From Booklist:
Charles Hardway was looking for a respite from caring for his AIDS-stricken lover Randy Carpenter. That's why he was at Toby's bar having a glass of wine. That's why he left early--alone--but it didn't begin to explain why someone beat him to death with a lead pipe. Robbery? Gay bashing? Either way it's murder, and Lieutenant Frank Hastings, co-commander of San Francisco's homicide unit, assigns the case to detective Janet Collier, who discovers that Hardway and Carpenter were blackmailing someone to get AZT, the expensive drug used in AIDS treatment. Carpenter, himself within months of death, reveals their victim to be Harold Best, senatorial candidate and son-in-law of California's leading power broker, James Forster. Hastings and Collier know the trail leads back to Forster, but they can't find the right lead. Wilcox's Hastings series moves to a new, more complex level with this entry.
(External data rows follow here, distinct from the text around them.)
Relaxed structures: NaGaBi

Shear strain was applied to NaGaBi between [100] and [010]. The strain is the decrease of the right angle between them, in hundredths of a radian. Indices refer to the conventional cell of the ordered crystal (C2/m). Only the atoms relaxed in the strained cells.

NaGaBi (C2/m), +1.2% shear strain between [100] and [010], relaxed in PBEsol (VASP):
{"group": "P-1", "cell": {"a": 4.508, "b": 5.741, "c": 7.204, "alpha": 97.59, "beta": 90.1, "gamma": 112.43}, "sites": [["Bi", "2i", 0.172, 0.3474, 0.7463], ["Ga", "2i", 0.3882, 0.7771, 0.0489], ["Na", "2i", 0.1261, 0.2395, 0.2901]]}

NaGaBi (C2/m), +2.4% shear strain between [100] and [010], relaxed in PBEsol (VASP):
{"group": "P-1", "cell": {"a": 4.508, "b": 5.716, "c": 7.204, "alpha": 97.58, "beta": 90.2, "gamma": 111.84}, "sites": [["Bi", "2i", 0.1701, 0.3474, 0.7463], ["Ga", "2i", 0.3879, 0.7771, 0.0487], ["Na", "2i", 0.1325, 0.2396, 0.2904]]}

NaGaBi (C2/m), +3.6% shear strain between [100] and [010], relaxed in PBEsol (VASP):
{"group": "P-1", "cell": {"a": 4.508, "b": 5.691, "c": 7.204, "alpha": 97.58, "beta": 90.3, "gamma": 111.25}, "sites": [["Bi", "2i", 0.1685, 0.3474, 0.7464], ["Ga", "2i", 0.3875, 0.777, 0.0486], ["Na", "2i", 0.1385, 0.2395, 0.291]]}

Hastings is not just a homicide dick with a human side; he's an intricately drawn character who is struggling with his inability to separate his work from the rest of his life. Very few can compartmentalize their lives, Wilcox seems to be saying, and those who try seem doomed to fail. A haunting novel. Wes Lukowsky
From Publishers Weekly:
Its title notwithstanding, the latest entry in Wilcox's (Switchback) San Francisco-based Lt. Frank Hastings mystery series exhibits little risk and even a few miscalculations. Returning home from a gay bar to his AIDS-stricken lover, Charles Hardaway is fatally beaten. The police suspect random gay-bashing, but readers are aware that Charles's assailant knew his victim. In ensuing convoluted scenes, two cases of blackmail surface, the target of both being a golden-boy senatorial aspirant under the thumb of his shrewd wife and her power-hungry father. Unfortunately, readers know the who, why, where and how of the case not long after the story passes the halfway point, and the tepid conclusion adds no surprises. Annoying overwriting (Wilcox seldom uses a single word or phrase when two or three will do) and intrusive melodramatics ("In the two words... Hastings could hear the echoes of a lifetime lived in the shadow of society's contempt") further mar the plot's development. A subplot involving Hastings's attraction to Janet Collier, a female cop, goes nowhere; and the handling of Collier's relations with her male counterparts is woefully stereotypical.